When Stornoway announced their farewell tour last week, where was my hotline? Where could I call for grief counselling, interspersed with reassuring birdsong and comforting comedy trivia about my local area? We may not have given ourselves a collective noun – Stornowayfarers, anyone? – but we were a faithful cult; the queue of fans that failed to get in to see them in a tiny tent at Latitude 2015 stretched virtually the length of the site, and they quietly snuck into venues as big as the Forum thanks to a strong and enchanted following. Stornoway are/were the sort of band that, like the seabirds that singer Brian Briggs is so obsessed by that 20 different species were essentially backing singers on their last album ‘Bonxie’, take up roost in your life. After my last soul-shredding break-up in 2010 it was their chin-up, life-is-but-road-trip ballad ‘Fuel Up’ that soundtracked my regular emotional breakdowns in supermarket meal-for-one aisles. Five years later I walked my wife down the aisle to ‘Zorbing’.
It was their intimate personability that was the making of Stornoway, but also, perhaps, their downfall. While the world’s Mondeo-driving accountants and Strictly-guzzling cultural sheep were yee-hawing along to Mumford & Sons like the world desperately needed a fucking farm-yokel Coldplay, these were the real UK folk pop wonders, stirring atmospheric maelstroms with their wind-whipped melodies, stunning four-part harmonies and shanties stinging with sea-salt. Their acoustic gigs in Oxford churches and museum dinosaur halls were as bewitching as their theatre shows, and even these would be stunned silent by moments of unamplified multi-harmonic genius like ‘Josephine’, probably the best folk song you’ve never heard. There was a sense of belonging to these events, of being in on a special secret, part of a clan with its own traditions and ideologies. Briggs, with his characteristic faux-timid wit, would read out amusing local news stories or fascinating animal facts and we’d all commune with nature from afar through such outward bound tunes as ‘On The Rocks’, ‘Farewell Appalacia’, ‘Between The Saltmarsh And The Sea’ and twitcher anthem ‘Watching Birds’. Their mission statement was summarised in ‘We Are The Battery Human’, their call to join “the new revolution to free the battery human” by unshackling yourself from Instagram, shutting your laptop and getting “out in the natural World Wide Web… ‘cause we were born to be free range”. A warming sentiment drawing you into their close campfire circle.

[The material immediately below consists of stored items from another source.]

vacuum-separated HfO$_2$ (101) slab containing 8 cation planes and constructed from the non-centrosymmetric orthorhombic structure (space group Pca2_1), polarization along c, HF adsorbed on both sides, 1 per side per 36 Å² surface cell
functional: r²SCAN+rVV10
remark: not checked against measurements
mean cation Bader charge in cation layer 7 (counted from the polarization's positive face): 2.65 e
mean cation Bader charge in cation layer 8 (counted from the polarization's positive face): 2.65 e

unsupported (0001) nanosheet of 10 cation layers taken from the wurtzite polymorph of AlN (P6_3mc), 2×2 cell, with 1 × (N³⁻ added on the positive face and N³⁻ taken off on the negative face) per 33 Å² cell
functional: r²SCAN+rVV10
remark: not checked against measurements
mean cation Bader charge in cation layer 7 (counted from the polarization's positive face): 2.42 e
mean cation Bader charge in cation layer 8 (counted from the polarization's positive face): 2.42 e
mean cation Bader charge in cation layer 9 (counted from the polarization's positive face): 2.42 e
mean cation Bader charge in cation layer 10 (counted from the polarization's positive face): 2.29 e

vacuum-separated ZrO$_2$ (110) slab containing 8 cation planes and constructed from the non-centrosymmetric orthorhombic structure (space group Pca2_1), polar axis ∥ c, surface O-to-F exchange (2 F per O) at a coverage of 3 exchanged O per 37 Å² on each face
functional: r²SCAN+rVV10
remark: not checked against measurements; it may have no barrier to the lower form; only metastable
mean cation Bader charge in cation layer 7 (counted from the face with the higher vacuum level): 2.71 e
mean cation Bader charge in cation layer 8 (counted from the face with the higher vacuum level): 2.76 e

freestanding Hf$_{0.5}$Zr$_{0.5}$O$_2$ membrane with (011) faces and 8 cation layers, derived from the monoclinic P21/c polymorph, Hf and Zr ordered in alternating planes, 1 × (O → 2 F) per face per 38 Å² surface cell
functional: r²SCAN+rVV10
remark: not checked against measurements
mean cation Bader charge in cation layer 7 (counted from the face with the higher vacuum level): 2.67 e
mean cation Bader charge in cation layer 8 (counted from the face with the higher vacuum level): 2.67 e

unsupported (0001) nanosheet of 10 cation layers taken from the wurtzite polymorph of ZnO (P6_3mc), clean surface
functional: r²SCAN+rVV10
remark: not checked against measurements; the relaxation didn't fully converge
mean cation Bader charge in cation layer 7 (counted from the polarization's positive face): 1.27 e
mean cation Bader charge in cation layer 8 (counted from the polarization's positive face): 1.27 e
mean cation Bader charge in cation layer 9 (counted from the polarization's positive face): 1.29 e
mean cation Bader charge in cation layer 10 (counted from the polarization's positive face): 1.35 e

a free-standing (210) film of 16 cation layers cut from rock salt (Fm-3m) MgO, 2×1 cell, with 4 H2O taken up on each face per 39 Å² cell
functional: r²SCAN+rVV10
remark: not checked against measurements
mean cation Bader charge in cation layer 7 (counted from the surface, mean of both faces): 1.67 e
mean cation Bader charge in cation layer 8 (counted from the surface, mean of both faces): 1.67 e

This was a band who donned chunky knit sweaters and bird-watching binoculars for photo shoots, whose idea of the perfect use of a convertible in a video wasn’t to fill it with strippers and cruise Hollywood Boulevard but to drive it alongside flying geese in the Cotswolds. Just like they weren’t born for nine-to-fives in web design, Stornoway were never going to be an arena band. They were perfectly placed in venues large enough to feel like events but small enough to hear their acapella brilliance when they stepped away from the microphones with an acoustic guitar. But such cultivated intimacy works against bands in 2016. No longer can rising acts survive on their music at a cult-like theatre level, undervalued by the press, crowd-funding their albums, selling a few thousand copies and playing to large – but never Ally Pally-sized – audiences. The mid-level musical comfort zone is dissolving as surely as glacial ice-caps, and with it, I fear, the wonderful, quirky, leftfield acts like Stornoway will slip into extinction.
Stornoway had already shown strong signs of scattering. Briggs, boasting a PhD in the study of ducks, had moved to Gower in Wales, in sight of the turning tides, writing songs in a rusty campervan and learning to communicate in birdsong. Drummer Rob Steadman had moved to New York to get a degree and take drama classes. Ambition or necessity drove them beyond the confines of pastoral folk-pop. But Stornoway will go down as one of those slow-burning legends that people will discover for themselves over the course of decades, a band your children will be amazed you never saw. There’s one tour left; stow away on their magical icebreaker while you still can.